Vince Vaughn and Mel Gibson trade barbs in S Craig Zahler’s enjoyable, if epically long, crime thriller.

There are about seven metres of intestine inside the average person, and slowly but surely in his burgeoning directorial career, S Craig Zahler is showing us all of them. Echoing the infamous human bisection in ‘Bone Tomahawk’, his overlong but enjoyable new crime thriller ‘Dragged Across Concrete’ has a ruthless bank robber rummaging about inside a corpse. Somewhere in there is a key that, for reasons we don’t really need to get into, has been swallowed, regurgitated and then re-swallowed. It’s a scene that’ll be pretty hard to dislodge next time the house keys go missing.
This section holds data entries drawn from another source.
Properties predicted by machine learning for materials that may not exist.

Tl4Zn3Co6Te16Pb2 (space group C2/c, monoclinic), for T = 300 K by ML-r2SCAN+rVV10 -> isotopically pure lattice thermal conductivity 0.39 W/(m K)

crystal & symmetry & functional & result \\
\hline
MnIn$_{2}$GaO$_{6}$ & P$\bar{6}$m2, No. 187 & ML-DFT-HSE06 & estimated band gap 2.18 eV \\
aluminate sodalite Ca$_{4}$Al$_{6}$WO$_{16}$ & I$\bar{4}$3m, No. 217 & ML-DFT-r2SCAN & optical dielectric constant calculated with r2SCAN 2.60 \\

After giving us the horror western (‘Bone Tomahawk’) and the horror prison drama (‘Brawl in Cell Block 99’) – not to mention writing an actual horror (‘Puppet Master: The Littlest Reich’) – Zahler actually tones things down a little this time. The title may promise more head-stomping and heavy-metal action beats, but ‘Dragged Across Concrete’ showcases a different, talkier side of the writer-director. Riffing on that old notion that cops and robbers are two sides of a very thin coin, he proceeds to blur the line between them to the point of erasure. There’s police corruption, a heist-gone-bad and a shootout scenario straight out of the John Carpenter playbook, but most of all there’s yakking. A whole lot of it. 
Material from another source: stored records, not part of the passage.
Neural-network predictions for possibly hypothetical materials (not calculations):

compound	theory	remark	mean coordination of the cations
amorphous In₂O₃–Al₂O₃–SiO₂–Ga₂O₃ (33.9 mol% In₂O₃, 17.4 mol% Al₂O₃, 34.7 mol% SiO₂, 14 mol% Ga₂O₃)	ML-r2SCAN+rVV10	a learned potential made the glass	4.8
amorphous Lu₂O₃–WO₃–In₂O₃ (56.3 mol% Lu₂O₃, 31.9 mol% WO₃, 11.8 mol% In₂O₃)	ML-r2SCAN+rVV10	a learned potential made the glass	5.9
amorphous SiO₂–In₂O₃ (68.4 mol% SiO₂, 31.6 mol% In₂O₃)	ML-r2SCAN+rVV10	a learned potential made the glass	4.7
amorphous SiO₂–B₂O₃–HfO₂ (72.9 mol% SiO₂, 17.6 mol% B₂O₃, 9.4 mol% HfO₂)	ML-r2SCAN+rVV10	a learned potential made the glass	3.8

The two cops are Brett Ridgeman (Mel Gibson, channelling Riggs and Murtaugh), 59 years old and still doing stakeouts and busting drug dealers on the street with his younger, smarter partner Tony Lurasetti (Vince Vaughn, reuniting with his ‘Cell Block 99’ director). Ridgeman’s crude methods and lack of political instincts have seen him passed over for promotion for three decades. When a heavy-handed arrest is captured on camera, the pair are slapped with a six-week suspension. ‘It’s not healthy to scuff concrete as long as you have,’ Lurasetti tells Ridgeman. ‘There’s a lot of imbeciles out there,’ his jaded partner shoots back.

To complicate things, Ridgeman’s wife (Laurie Holden, ‘The Walking Dead’) has MS and his daughter faces daily harassment in the impoverished suburb they’re desperately trying to escape from. His plight is mirrored by Henry Johns (Tory Kittles), an ex-con fresh out of prison with a wheelchair-bound brother and a mum turning tricks to pay the bills. Lurasetti has an engagement ring to pay for and a cop’s salary that isn’t cutting the mustard. 
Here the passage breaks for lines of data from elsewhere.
# Predictions of a model fitted to DFT for real and hypothetical materials (not first-principles results)

Task: estimate the ML-r2SCAN+rVV10 result for the silver(100)/bismuth telluride monolayer contact.
Answer: unrelaxed work of adhesion 0.82 J/m2

Task: estimate the ML-r2SCAN+rVV10 result for the Ti2CCl2/germanium selenide monolayer contact.
Answer: unrelaxed work of adhesion 0.27 J/m2

Q: What does ML-r2SCAN+rVV10 give for the Nb2CS2/platinum ditelluride monolayer contact?
A: The unrelaxed work of adhesion is 0.36 J/m2.

Task: estimate the ML-r2SCAN+rVV10 result for the dicalcium nitride/antimony telluride monolayer contact.
Answer: unrelaxed work of adhesion 2.02 J/m2

Q: What does ML-r2SCAN+rVV10 give for the yttrium(0001)/hafnium disulfide monolayer contact?
A: The unrelaxed work of adhesion is 2.62 J/m2.

Q: What does ML-r2SCAN+rVV10 give for the platinum ditelluride/molybdenum diselenide monolayer contact?
A: The unrelaxed work of adhesion is 0.28 J/m2.

Q: What does ML-r2SCAN+rVV10 give for the Ta2Se/indium monoselenide monolayer contact?
A: The unrelaxed work of adhesion is 0.30 J/m2.

Task: estimate the ML-r2SCAN+rVV10 result for the hafnium nitride (100)/MoSi2N4 monolayer contact.
Answer: unrelaxed work of adhesion 0.83 J/m2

As a pretext for them all getting mixed up in the same bank robbery, it’s slightly thin – the risks seem to wildly outweigh the potential rewards, especially for the rogue cops – but Zahler carries you along with some languorous tension-building filled with hard-boiled patter. The dialogue has a nicely off-kilter feel, with Lurasetti endearingly fond of a daft epithet (‘It’s bad like lasagne in a can’). When the scenes run on a beat or two (or 12) longer than you’d expect, you don’t really mind. You’d call it Tarantino-esque but for the pacing and lack of a soundtrack. (Tarantino might have cut a couple of the baggy subplots too.)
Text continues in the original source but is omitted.